Rajasthan in general, and Udaipur specifically, is famous for its miniature paintings. These artisans use meticulous skill to paint in minuscule detail on every square inch (centimeter) of the canvas, be it silk or antique paper, resulting in micro-masterworks accented in gold or silver, using cow urine and vegetable dyes as paint colouring. Their brushes are hand-made from squirrel fur (apparently, one must distract the squirrel with a nut or sweet in order to snip its tail hairs…this is a process in itself!). These paintings tell the stories of Mewar (Udaipur) royal families, of hunts and of love. Three symbols depict Rajasthan: the horse (for power), the elephant (for luck) and the camel (for love). Legend has it that if you can love (the smell of) a camel, you can love anyone! These spirits run deep in this area and you see paintings of these icons everywhere.

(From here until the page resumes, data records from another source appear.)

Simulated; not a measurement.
{"formula": "GaNb4S8", "space_group": "F-43m", "property": "vacancy", "of": {"defect": "Nb vacancy", "charge": 0}, "method": {"name": "r²SCAN supercell, relaxed in a fixed cell", "program": "dft", "known_error": "In 25 pure metals the vacancy's energy was 0.3 eV from the measured one on average and up to 1.1 eV off; no alloy or metallic compound was checked, and of magnetic compounds only two oxides, whose O vacancies were 0.3 and 0.9 eV too high."}, "notes": ["It is in a supercell of 52 atoms that repeats every 10.0 Å.", "In the compound the chemical potential of Nb is at most its element's, and wherever it is lower, the vacancy costs less by as much."], "caution": "Some of these results are doubtful; see the notes after them.", "structure": {"cell": {"a": 10.033}, "sites": [["Ga", "4a", 0, 0, 0], ["Nb", "16e", 0.3949, 0.3949, 0.3949], ["S", "16e", 0.1324, 0.1324, 0.1324], ["S", "16e", 0.6318, 0.6318, 0.6318]], "relaxed_in": "r²SCAN", "starting_structure": "a measured one from the Crystallography Open Database"}, "values": {"formation_energy_with_its_atom_put_in_its_element_eV": 3.26, "the_same_with_no_atom_moved_eV": 3.73, "element_as": "bcc Nb (space group Im-3m)", "change_of_net_moment_muB": null}, "ground_state": {"method": "r²SCAN", "program": "dft", "energy_above_hull_meV_per_atom": 22, "magnetic_order": "none"}, "notes_on_the_results": {"notes": ["Relaxing moves the nearest atoms: 6 S by 0.03 Å outwards on average.", "The defect shifts the Fermi level of so small a cell, so the energy can lie 0.5 eV above a lone defect's.", "The vacancy is set against the supercell relaxed without it, which lies 0.06 eV under the undistorted crystal. A learned potential (PET-OMat) gave DFT its first guess, and found no other low minimum by pushing the atoms around this vacancy.", "It came out with a moment of 2.8 μB, which isn't settled, since r²SCAN gives false moments to some non-magnetic metals."]}, "run_times": {"this_property": ["The learned potential PET-OMat, relaxations of a supercell with a vacancy (51 atoms, 1 defect position): 25 s on 16 vCPUs (Intel Xeon).", "r²SCAN relaxation in a fixed cell, 3 runs (3×3×3 k-mesh): from 41 s (51 atoms, 6 steps) to 1.7 min (51 atoms, spin-polarised, 6 steps) on 16 vCPUs (Intel Xeon), summing to 3.8 min.", "r²SCAN single point, 7 runs: from 34 s (51 atoms, 3×3×3 k-mesh, spin-polarised) to 3.2 min (51 atoms, 128 k-points, spin-polarised) on 16 vCPUs, summing to 11 min.", "r²SCAN single point, 2 runs (13 atoms): 11 s (108 k-points) and 16 s (8×8×8 k-mesh) on 4 vCPUs.", "Together these used 4.2 vCPU-hours.", "Its runs, timed or not, include those on the perfect crystal, but not any shared ones behind its element's energy."]}}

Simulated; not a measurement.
{"formula": "Rh4BiSb12", "space_group": "Im-3", "property": "electric field gradients and quadrupole couplings", "method": {"name": "r²SCAN", "program": "dft", "known_error": "In our tests on 74 crystals, 83 quadrupole couplings of various elements lay typically 10% from the measured ones, and within 25% four times in five, though small ones can be far off."}, "notes": ["The gradients are for atoms at rest. Vzz is the tensor's principal value of largest size. A coupling is the size of eQVzz/h, for the isotope's tabulated quadrupole moment Q (Stone, IAEA, INDC(NDS)-0833, 2021).", "Spin–orbit coupling is left out, which can move the gradients at and beside Bi and Sb. In our tests it moved some heavy elements' by next to nothing, and Bi's in Bi₂Se₃ by over half."], "caution": "Some of these results are doubtful; see the notes after them.", "structure": {"cell": {"a": 9.379}, "sites": [["Rh", "8c", 0.25, 0.25, 0.25], ["Bi", "2a", 0, 0, 0], ["Sb", "24g", 0, 0.1535, 0.337]], "relaxed_in": "r²SCAN", "starting_structure": "a calculated one from the Alexandria database"}, "values": {"sites": {"Rh": {"Vzz_1e21_V_per_m2": -1.97, "asymmetry": 0.0}, "Bi": {"Vzz_1e21_V_per_m2": 0.0}, "Sb": {"Vzz_1e21_V_per_m2": -17.5, "asymmetry": 0.75, "Vzz_axis": "along ⟨100⟩", "isotope": "121Sb", "quadrupole_coupling_size_MHz": 229, "highest_NQR_line_MHz": 63.3}}}, "ground_state": {"method": "r²SCAN", "program": "dft", "energy_above_hull_meV_per_atom": 87, "magnetic_order": "none"}, "notes_on_the_results": {"notes": ["By Löwdin's projections, Sb's p orbital along the axis of Vzz holds 1.18 electrons, and the two across it 1.03 each on average. These counts move charge from anions to cations, so they compare only between sites with like neighbours, and to about 0.03 electron. In our tests an imbalance of under 0.2 electron followed the gradient poorly.", "At Rh, a coarser mesh of k-points may change the gradient by up to a quarter, or by 0.04 × 10²¹ V/m² where it is small."]}, "run_times": {"this_property": ["r²SCAN single point with electric field gradients (17 atoms, 8×8×8 k-mesh): 6 s on 16 vCPUs (AMD EPYC).", "r²SCAN single point with electric field gradients (17 atoms, 6×6×6 k-mesh): 11 s on 4 vCPUs (AMD EPYC).", "r²SCAN single point (17 atoms, 6×6×6 k-mesh): 19 s on 4 vCPUs (AMD EPYC).", "Together these used 3.6 vCPU-minutes."]}}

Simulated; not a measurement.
{"formula": "CaZn2Al3", "space_group": "P6/mmm", "property": "electric field gradients and quadrupole couplings", "method": {"name": "r²SCAN", "program": "dft", "known_error": "In our tests on 74 crystals, 83 quadrupole couplings of various elements lay typically 10% from the measured ones, and within 25% four times in five, though small ones can be far off."}, "notes": ["The gradients are for atoms at rest. Vzz is the tensor's principal value of largest size. A coupling is the size of eQVzz/h, for the isotope's tabulated quadrupole moment Q (Stone, IAEA, INDC(NDS)-0833, 2021)."], "caution": "Some of these results are doubtful; see the notes after them.", "values": {"sites": {"Ca": {"Vzz_1e21_V_per_m2": 0.71, "asymmetry": 0.0, "isotope": "43Ca", "quadrupole_coupling_size_MHz": 0.702, "highest_NQR_line_MHz": 0.15}, "Zn": {"Vzz_1e21_V_per_m2": -4.12, "asymmetry": 0.0, "isotope": "67Zn", "quadrupole_coupling_size_MHz": 12.2, "highest_NQR_line_MHz": 3.65}, "Al": {"Vzz_1e21_V_per_m2": 0.25, "asymmetry": 0.1, "Vzz_axis": "at right angles to c", "isotope": "27Al", "quadrupole_coupling_size_MHz": 0.892, "highest_NQR_line_MHz": 0.267}}}, "structure": {"cell": {"a": 5.554, "c": 4.178}, "sites": [["Ca", "1a", 0, 0, 0], ["Zn", "2c", "1/3", "2/3", 0], ["Al", "3g", 0.5, 0, 0.5]], "relaxed_in": "r²SCAN", "starting_structure": "a calculated one from the Alexandria database"}, "ground_state": {"method": "r²SCAN", "program": "dft", "energy_above_hull_meV_per_atom": 63, "magnetic_order": "none"}, "notes_on_the_results": {"notes": ["At Al, a coarser mesh of k-points changes the gradient by 9%.", "Among the atoms of Al, Vzz lies along 3 different directions.", "By Löwdin's projections, Al's p orbital along the axis of Vzz holds 0.77 electrons, and the two across it 0.97 each on average. These counts move charge from anions to cations, so they compare only between sites with like neighbours, and to about 0.03 electron. In our tests such counts followed large changes of a gradient, but not always those of about 10%.", "At Ca and Zn, a coarser mesh of k-points may change the gradient by up to a quarter, or by 0.04 × 10²¹ V/m² where it is small."]}, "run_times": {"this_property": ["r²SCAN single point with electric field gradients (6 atoms, 4,500 k-points): 6 s on 16 vCPUs (AMD EPYC).", "r²SCAN single point with electric field gradients (6 atoms, 2,160 k-points): 6 s on 4 vCPUs (AMD EPYC).", "r²SCAN single point (6 atoms, 972 k-points): 5 s on 4 vCPUs (AMD EPYC).", "Together these used 2.3 vCPU-minutes."]}}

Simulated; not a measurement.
{"formula": "Rb2Cu2GeCl6", "space_group": "C2/m", "property": "effective masses", "method": {"name": "r²SCAN+rVV10 without spin–orbit coupling or phonons, as the bare bands' conductivity masses, averaged over each edge's carriers at 300 K", "program": "The DFT code and BoltzTraP2 26.3.1", "known_error": "In our tests against HSE06 with spin–orbit coupling, r²SCAN's mean masses were 8% off for the electrons of 12 semiconductors and 13% off for the holes of nine, which were mostly too light."}, "notes": ["A carrier's mass is the harmonic mean over directions.", "The distance to the next band is the least at one k-point, among the states within 0.1 eV of the edge.", "Coordinates of k are in the reciprocal axes of the conventional cell.", "The remaining notes are on the crystal's structure and ground state.", "r²SCAN binds monovalent Cu in halides too weakly against divalent Cu and the metal, by 0.3 to 0.5 eV for each Cu atom in our tests against measurement. So it makes the real CuCl, CuBr and CuI unstable, and halides with less Cu too stable.", "r²SCAN+rVV10 puts Cu's and Ag's filled d levels too high, so such a compound's gap is typically 1 to 2 eV too narrow, and can close."], "values": {"electron_mass_mₑ": 0.41, "electron_masses_by_direction_mₑ": {"at 15° from the normal to the bc plane": 0.58, "across that direction": 0.36}, "electron_density_of_states_mass_mₑ": 0.41, "effective_density_of_conduction_states_at_300_K_per_cm3": 6.7e+18, "conduction_bottom_at": "zone-boundary point k = (0, 0, 0.5)", "distance_to_the_next_conduction_band_eV": 1.33, "hole_mass_mₑ": 2.5, "hole_masses_by_direction_mₑ": {"at 13° from [10−1]": 2.0, "along b": 2.0, "at 20° from [101]": 5.2}, "hole_density_of_states_mass_mₑ": 3.9, "effective_density_of_valence_states_at_300_K_per_cm3": 1.9e+20, "valence_top_at": "near k = (0, 0.42, 0.5)", "distance_to_the_next_valence_band_eV": 0.2}, "structure": {"cell": {"a": 12.587, "b": 7.277, "c": 7.361, "beta": 120.84}, "sites": [["Rb", "4i", 0.2328, 0, 0.7129], ["Cu", "4i", 0.446, 0, 0.2969], ["Ge", "2a", 0, 0, 0], ["Cl", "4i", 0.2433, 0, 0.1708], ["Cl", "8j", 0.0416, 0.2449, 0.295]], "relaxed_in": "r²SCAN+rVV10", "starting_structure": "a calculated one from the Alexandria database"}, "ground_state": {"method": "r²SCAN+rVV10", "program": "dft", "energy_above_hull_meV_per_atom": 88, "magnetic_order": "none"}, "run_times": {"this_property": ["r²SCAN+rVV10 single point with band energies, 6 runs (11 atoms, 36 k-points): from 11 s (bands at 70 k-points) to 23 s (bands at 320 k-points) on 16 vCPUs (Intel Xeon), summing to 97 s.", "r²SCAN+rVV10 single point with band energies (11 atoms, 36 k-points, bands at 1 k-point): 11 s on 4 vCPUs (Intel Xeon).", "BoltzTraP2, band interpolation and Boltzmann transport (11 atoms, 6 bands, 618 irreducible k-points): 21 s on 4 vCPUs (AMD EPYC).", "Together these used 28 vCPU-minutes."]}}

In this place where the moon lays on its back to ask for a belly rub, the sun sets on a palace and the city by the lake draws you in and grabs you by the heart chakra.
Dinner was the best food yet, eaten sitting on a balcony overlooking the lake; we stayed to drink Kingfisher beers and laughed for what seemed like hours. A tuk tuk is always an adventure. Riding with 3 new friends with a head full of beer is the best kind. The back roads of Old Town Udaipur are narrow. There are cows, motor bikes, more tuk tuks, dogs, goats and cars… Driving: the dodging and weaving, slowing and gunning it, is an artform here. Also the backing up and maneuvering around said road obstacles in order to get to our destination. Happy chaos.
Though (maybe because?) I have become more acclimated to this foreign land and more accustomed to the numbers – of people, cows, horns, dogs, all the stuff…the rhythms of each city and village we visit become more evident – the rhythms of everyday life thunder within, like absorbing the pulse or the heartbeat of this overwhelming yet enrapturing place. The absurdities of everyday life become tolerable. Even here where the absurd seems much more evident to the outsider, it becomes an important part of the pulse, like comic relief and even a necessity akin to the air we need to breathe. India is a place where you must pay attention. You must be present. You must allow. Chaos is going to happen whether you participate or not, whether you fight it or not. So amidst the the debris and noise and chaos, there is this pervasive sense of humility and OK-ness. This, I suppose, can be interpreted as peace. Like the lotus which thrives amidst and maybe even in spite of the debris on the surface, its roots reach down to find that grounded place to take hold.
*Note: I should address the swastika here. You see swastikas everywhere on entrances to buildings, temples, homes and havelis. In Sanskrit, the word svastika is a symbol of good fortune, luck, strength and is used as a talisman of good luck and well-being. That the Nazis maligned the sentiment is light years beyond an understatement.